By MICHAEL YOUNG, Contributing Writer, QDRNews


CODA (Child of Deaf Adults) won all three Oscars it was nominated for, including this year’s Best Picture race. It is a simple story, simply told, but is one so very appropriate for our times right now. If you haven’t seen it, then definitely add it to your list.

Ruby Rossi (Emilia Jones in an Oscar-worthy performance) is a high-school senior in a Massachusetts fishing town (the movie was filmed in and around Gloucester). She is much like any other senior, except for a couple of things that make her unique. First is that she is the youngest child in a family of four, the other three all being deaf. Her father, Frank (Troy Kotsur - this year’s Supporting Actor Winner), is a life-long fisherman and owns a trawler. He is madly in love with her mother Jackie (Marlee Matlin - the first deaf actor to win an Oscar 35 years ago), and, importantly, they “can’t keep their hands off each other”. Leo (Daniel Durant) is Ruby’s very protective, older brother. All four of them wake up each morning at 3:00 AM and bring in a haul of fish for market before Ruby gets on a bicycle to go to school.

As the only hearing person in her family, Ruby is often called on to communicate between her family and the outside world. In one absolutely hilarious scene, she has to mediate between her parents and their doctor when they have to discuss a certain problem they are both having with their private parts. In other meetings, she must stand up for her family’s fishing business in a roomful of people who are clearly not her equals and who even don’t view her parents that way either! The responsibility for her family that falls on Ruby is huge and not typical for someone her age.

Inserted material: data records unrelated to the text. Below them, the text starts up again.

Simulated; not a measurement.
{"formula": "Sc2Pd2Al", "space_group": "C2/c", "property": "Bader charges", "method": {"name": "r²SCAN, with Bader's analysis of the density", "program": "our DFT code", "known_error": "In our tests on over 100 crystals, our DFT code's and VASP's mean charges of an element differed by 0.01 e in the median, and by about 0.3 e at most, in perchlorates, where our DFT code's match a calculation with all the electrons."}, "notes": ["A Bader charge is not an oxidation state: in a salt it's usually smaller, and in an alloy it also counts how the atoms share the space.", "Our own script averages the atoms' charges, and gives any maximum of the density on a bond between two like atoms of a non-metal or metalloid to those atoms.", "Electrons between the atoms, as in an electride, count as an atom's unless the density has a maximum there."], "structure": {"cell": {"a": 9.59, "b": 5.191, "c": 7.584, "beta": 105.41}, "sites": [["Sc", "8f", 0.1523, 0.156, 0.1498], ["Pd", "8f", 0.1278, 0.3622, 0.4983], ["Al", "4e", 0, 0.6829, 0.25]], "relaxed_in": "r²SCAN", "starting_structure": "a calculated one from the Alexandria database"}, "values": {"mean_charges_e": {"Sc": 1.57, "Pd": -1.94, "Al": 0.75}, "mean_basin_volumes_Å3": {"Sc": 11.9, "Pd": 26.3, "Al": 14.8}}, "ground_state": {"method": "r²SCAN", "program": "our DFT code", "energy_above_hull_meV_per_atom": 55, "magnetic_order": "none"}, "run_times": {"this_property": ["Our DFT code, r²SCAN single point with Bader charges (10 atoms, 480 k-points): 8 s on 16 vCPUs (AMD EPYC)."]}}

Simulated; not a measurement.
{"formula": "Sr2V2O7", "space_group": "P-1", "property": "spin–orbit splittings at the band edges", "method": {"name": "r²SCAN with spin–orbit coupling", "program": "dft", "known_error": "In our tests on 11 semiconductors with no atom heavier than tellurium, r²SCAN's split-off energies were typically 5% under the measured ones (in Carrier and Wei, arXiv:cond-mat/0403409), while its gaps are usually too narrow, and its spin splittings have had only one test against measurement (Sakano et al., arXiv:1205.3005)."}, "notes": ["The bands, and so the gap, were made self-consistent with spin–orbit coupling, with no atom moved.", "The crystal has an inversion, which with time reversal keeps every level twofold, so no band's spins are split.", "Coordinates of k are in the reciprocal axes of the conventional cell.", "The remaining notes are on the crystal's structure and ground state.", "A crystal with this formula and space group has been made, but this one began from another, predicted structure, and needn't have the same arrangement of atoms.", "In our tests on thirteen oxides of pentavalent V, the gap in r²SCAN was from 13% narrower than the measured one to 30% wider, and more often wider."], "caution": "The crystal's structure or ground state is in some doubt; see the notes after the results.", "structure": {"cell": {"a": 6.844, "b": 7.13, "c": 7.233, "alpha": 88.55, "beta": 63.9, "gamma": 84.57}, "sites": [["Sr", "2i", 0.2142, 0.4235, 0.2256], ["Sr", "2i", 0.2486, 0.8496, 0.8225], ["V", "2i", 0.2193, 0.9405, 0.3467], ["V", "2i", 0.3191, 0.3382, 0.7292], ["O", "2i", 0.0319, 0.9031, 0.6233], ["O", "2i", 0.1496, 0.212, 0.9305], ["O", "2i", 0.1827, 0.4378, 0.599], ["O", "2i", 0.2351, 0.7798, 0.1798], ["O", "2i", 0.3848, 0.1087, 0.2311], ["O", "2i", 0.3891, 0.5122, 0.8412], ["O", "2i", 0.448, 0.8088, 0.4254]], "relaxed_in": "r²SCAN", "starting_structure": "a guess, made by putting other elements into another crystal's structure, and relaxing or resizing it with learned potentials"}, "values": {"r²SCAN_gap_without_the_coupling_eV": 3.21, "r²SCAN_gap_with_the_coupling_eV": 3.21, "valence_top_at": "zone-boundary point k = (0, 0.5, −0.5)", "conduction_bottom_at": "zone-boundary point k = (0.5, 0.5, 0)", "valence_spin_splitting_meV": 0, "valence_spin_splitting_coefficient_α_eV_Å": 0, "conduction_spin_splitting_meV": 0, "conduction_spin_splitting_coefficient_α_eV_Å": 0}, "ground_state": {"method": "r²SCAN", "program": "dft", "energy_above_hull_meV_per_atom": 14, "magnetic_order": "none"}, "notes_on_the_results": {"notes": ["Without the coupling, neither edge is a threefold level that lies clear of the other bands, so no split-off energy is given.", "The remaining notes are on the crystal's structure and ground state.", "The crystal lies 14 meV per atom above another structure of this formula, in space group P4_1."]}, "run_times": {"this_property": ["r²SCAN+SOC single point with band energies (22 atoms, 36 k-points, with a search for the band edges over many further k-points): 24 s on 16 vCPUs (AMD EPYC)."]}}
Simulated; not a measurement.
{"formula": "NiCu3", "space_group": "Pm-3m", "property": "dilute substitutional solute", "of": {"solute": "Si"}, "method": {"name": "r²SCAN supercell, relaxed in a fixed cell and corrected for its strain", "program": "dft", "known_error": "In pure non-magnetic metals, plain r²SCAN missed 22 measured heats of solution by 0.13 eV on average and up to 0.5, 32 changes of volume by 0.6 Å³ and up to 3.8, with transition metals' the worst, and 18 bindings with a vacancy by 0.07 eV and up to 0.2, and all three heats at saturation were 0.3 to 0.7 eV too high; no compound was checked."}, "notes": ["One atom of Si took the place of one of Cu or Ni in a supercell of 64 atoms that repeats every 10.0 Å, and the atoms were relaxed in the fixed cell. Each of two unlike sites was calculated.", "No site between the atoms was calculated. Each relaxation kept its starting symmetry, so a lower form with less would have been missed. Zero-point motion and the entropy of vibrations are left out."], "structure": {"cell": {"a": 3.544}, "sites": [["Ni", "1a", 0, 0, 0], ["Cu", "3c", 0, 0.5, 0.5]], "relaxed_in": "r²SCAN", "starting_structure": "an ordered model of a disordered alloy, made by putting other elements into a structure from the Materials Project or the Crystallography Open Database and relaxing it with the learned potential PET-OMat"}, "values": {"replaces": "Cu", "heat_of_solution_from_its_element_eV": -1.52, "chemical_potential_of_the_replaced_atom_for_that_heat_from_its_element_eV": 0.0, "heat_of_solution_at_saturation_eV": 0.23, "change_of_volume_Å3_per_solute_atom": 0.1}, "ground_state": {"method": "r²SCAN", "program": "dft", "energy_above_hull_meV_per_atom": 32, "magnetic_order": "none"}, "notes_on_the_results": {"notes": ["Its heat of solution on Cu is −1.52 eV, counted from Si (space group Fd-3m), so dissolving it gives off heat. That is for the growth of the host that favours the solute most, with a chemical potential, counted from the element at 0 K, of 0.00 eV for Cu, in equilibrium with elemental Ni. It would be −0.81 eV on Ni, in the growth that favours each. At saturation the heat on Cu is 0.23 eV, with chemical potentials, counted from the elements at 0 K, of −1.75 eV for Si and 0.00 eV for Cu, in equilibrium with elemental Cu and solid Ni₃Si from the Materials Project. The higher that is, the less dissolves. The host lies 32 meV per atom above its competing phases, which set the chemical potentials. Its own atoms' are on average that much higher, and one element's may be several times that, which would shift the heats.", "Relaxing moves the nearest atoms: 4 Ni by 0.12 Å inwards on average; 8 Cu by 0.03 Å outwards on average. By the cell's stress and the host's bulk modulus, each atom of Si would hardly change the crystal's volume, by 0.1 Å³. No moment was put on the solute.", "The remaining notes are on the crystal's structure and ground state.", "Another structure of this formula, one built by analogy with a form of PdCu₃, in space group P4/mmm, lies 6 meV per atom below the crystal."]}, "run_times": {"this_property": ["Choice of a supercell: 2 s on 16 vCPUs (AMD EPYC).", "r²SCAN single point, 3 runs (4 atoms, 3,456 k-points): 5 to 6 s each on 4 vCPUs (AMD EPYC), summing to 17 s.", "r²SCAN single point, 4 runs (64 atoms): from 40 s (3×3×3 k-mesh, spin-polarised) to 97 s (6×6×6 k-mesh) on 16 vCPUs (AMD EPYC), summing to 4.1 min.", "r²SCAN relaxation in a fixed cell, 4 runs (64 atoms, 3×3×3 k-mesh): from 19 s (3 steps) to 38 s (4 steps) on 16 vCPUs (AMD EPYC), summing to 2.0 min.", "Together these used 99 vCPU-minutes.", "Its runs, timed or not, include those on the perfect crystal, but not any shared ones behind its elements' energies and its competing phases."]}}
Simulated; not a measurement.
{"formula": "BiZrO4", "space_group": "P-1", "property": "Bader charges", "method": {"name": "r²SCAN, with Bader's analysis of the density", "program": "our DFT code", "known_error": "In our tests on over 100 crystals, our DFT code's and VASP's mean charges of an element differed by 0.01 e in the median, and by about 0.3 e at most, in perchlorates, where our DFT code's match a calculation with all the electrons."}, "notes": ["Sites are numbered by element in the order of the structure's list, and are given only where an element's atoms differ by 0.05 e or more.", "A Bader charge is not an oxidation state: in a salt it's usually smaller, and in an alloy it also counts how the atoms share the space.", "Our own script averages the atoms' charges, and gives any maximum of the density on a bond between two like atoms of a non-metal or metalloid to those atoms.", "The values leave out spin–orbit coupling.", "The remaining notes are on the crystal's structure and ground state.", "The gap in r²SCAN is typically 20 to 30% too narrow, by our tests."], "caution": "The crystal's structure or ground state is in some doubt; see the notes after the results.", "values": {"mean_charges_e": {"Bi": 2.34, "Zr": 2.69, "O": -1.26}, "charges_of_unlike_sites_e": {"Bi1": 2.63, "Bi2": 2.05, "O1": -1.22, "O2": -1.3, "O3": -1.23, "O4": -1.25, "O5": -1.34, "O6": -1.28, "O7": -1.21, "O8": -1.23}, "mean_basin_volumes_Å3": {"Bi": 14.9, "Zr": 10.3, "O": 13.6}}, "structure": {"cell": {"a": 5.372, "b": 7.734, "c": 7.728, "alpha": 95.27, "beta": 88.66, "gamma": 94.99}, "sites": [["Bi", "2i", 0.2242, 0.3334, 0.1807], ["Bi", "2i", 0.2492, 0.8669, 0.1423], ["Zr", "2i", 0.2647, 0.3551, 0.6748], ["Zr", "2i", 0.3023, 0.8412, 0.6083], ["O", "2i", -0.0032, 0.0981, 0.2158], ["O", "2i", 0.0595, 0.7931, 0.4032], ["O", "2i", 0.1145, 0.3084, 0.9236], ["O", "2i", 0.1038, 0.5868, 0.6895], ["O", "2i", 0.4447, 0.1005, 0.6409], ["O", "2i", 0.4191, 0.3391, 0.426], ["O", "2i", 0.4048, 0.5802, 0.1799], ["O", "2i", 0.4972, 0.8377, 0.8648]], "relaxed_in": "r²SCAN", "starting_structure": "a calculated one from the Materials Project"}, "ground_state": {"method": "r²SCAN", "program": "our DFT code", "energy_above_hull_meV_per_atom": 44, "magnetic_order": "none"}, "notes_on_the_results": {"notes": ["The remaining notes are on the crystal's structure and ground state.", "The crystal's relaxation moved far from the starting structure.", "Learned potentials relaxed some other structures of this formula and put them higher, and DFT didn't calculate them, so one may still be lower."]}, "run_times": {"this_property": ["Our DFT code, r²SCAN single point with Bader charges (24 atoms, 128 k-points): 15 s on 16 vCPUs (AMD EPYC)."]}}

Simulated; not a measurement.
{"formula": "PdRuO4", "space_group": "P2_1/c", "property": "magnetic ground state among collinear orders", "method": {"name": "r²SCAN", "program": "dft", "known_error": "On insulators without a U in our tests, it told rightly whether a magnet has a net moment or is an antiferromagnet in 124 of 135, missed measured ordered moments by 0.4 μB on average, and gave an order to 9 of 22 that really have none. Its competing phases and elements may have used any of our builds. Put on one zero, their energies agreed within 0.13 meV per atom in nine of ten, but about one magnetic run in fifty ended in another state."}, "notes": ["The moments are spins alone, and a site's is that within a sphere whose radius is about 0.4 of its atom's shortest bond. That holds only a third to three quarters of a 4d or 5d ion's spin.", "A label such as O1 counts that element's sites, in the structure's order."], "caution": "Some of these results are doubtful; see the notes after them.", "values": {"magnetic_order": "antiferromagnetic", "kind_of_order_is_decided_in_this_method": true, "net_moment_μB_per_formula_unit": 0.0, "site_moments_μB": {"Ru": [0.88, -0.88], "O1": [0.11, -0.11], "O2": [0.04, -0.04]}, "list_of_orders": [{"order": "the ground state's order (spins opposed in all of the Ru–Ru pairs at 3.56 Å, all at 5.43 Å and none at 5.45 Å)", "energy_meV_per_magnetic_atom": -131}, {"order": "spins opposed in all of the Ru–Ru pairs at 3.56 Å, none at 5.43 Å and none at 5.45 Å", "energy_meV_per_magnetic_atom": -116}, {"order": "spins opposed in half of the Ru–Ru pairs at 3.56 Å, none at 5.43 Å and all at 5.45 Å", "energy_meV_per_magnetic_atom": -55}, {"order": "parallel spins", "energy_meV_per_magnetic_atom": 0}]}, "structure": {"cell": {"a": 5.431, "b": 4.595, "c": 5.448, "beta": 110.72}, "sites": [["Pd", "2a", 0, 0, 0], ["Ru", "2d", 0.5, 0, 0.5], ["O", "4e", 0.1487, 0.1684, 0.3598], ["O", "4e", 0.3589, 0.6865, 0.652]], "relaxed_in": "r²SCAN", "starting_structure": "a calculated one from the Alexandria database"}, "ground_state": {"method": "r²SCAN", "program": "dft", "energy_above_hull_meV_per_atom": 0}, "notes_on_the_results": {"notes": ["By their coarse meshes of k-points, the list's energies can be several meV off.", "Spins are opposed in all of the Ru–Ru pairs at 3.56 Å and in none at 4.60 Å. The spins form alternating (1 0 −2) layers, 2.7 Å apart.", "This is the lowest state found from 18 collinear starts. The list's distances and energies, per Ru, are from rougher runs with fewer k-points, on one structure close to the final one. With the two compared states relaxed and with the full k-points, this state lies 117 meV per Ru below parallel spins. The list leaves out further states, from +0.2 up.", "Without a U, the gap in r²SCAN of a compound with moments on an open d shell can be several times too narrow.", "The ground state leaves out spin–orbit coupling, which is strong on Ru, and can change or remove the moments, and with them the order and any gap."]}}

But there is one more difference Ruby has from other kids her age - she can sing. This is established right off in the movie when she sings on the trawler, even though neither her brother or her father have the faintest idea what she is singing or what it sounds like. In a delightful series of encounters, her talents are finally recognized by the high school choir instructor, Bernardo Villalobos (Eugenio Derbez). He convinces her that she can, indeed, sing well and gets her to apply to a prestigious music college in Boston.

So we have Ruby now choosing between two futures. One where her family really needs her as their interpreter with the outside world and another where her own budding talents suggest that she has real promise on her own in a very different world.


Perhaps what makes this film resonate so much with audiences - it is tied with Dune for second among all 28 mainstream Oscar films in audience ratings - is that the essential conflict in this story is really shared by all of us, despite the setting in a deaf family. That conflict is the eternal one between the expectations and norms of the various groups that we as people belong to, and the fundamental need for self-expression, to become your own person. Ruby, as the only hearing person in a deaf family, plays a very important role. But if she is to become her own self, then maybe she can’t continue to play that role forever. And her family, must come to understand that and release her from their own lives. What makes this especially poignant is that Ruby’s dream is based on something that the family cannot possibly understand - you can’t appreciate singing if you can’t hear it!

If they really love her, they have to be able to let her go and yet it is for something totally beyond their comprehension!

“GO!” Is a command used at least three times in this film. Each time it is in a different context, but it always retains a special meaning. It is not used in a negative way to indicate contempt or anger, but rather, especially towards the end, it is an expression of love and of the desire to see someone become their own person.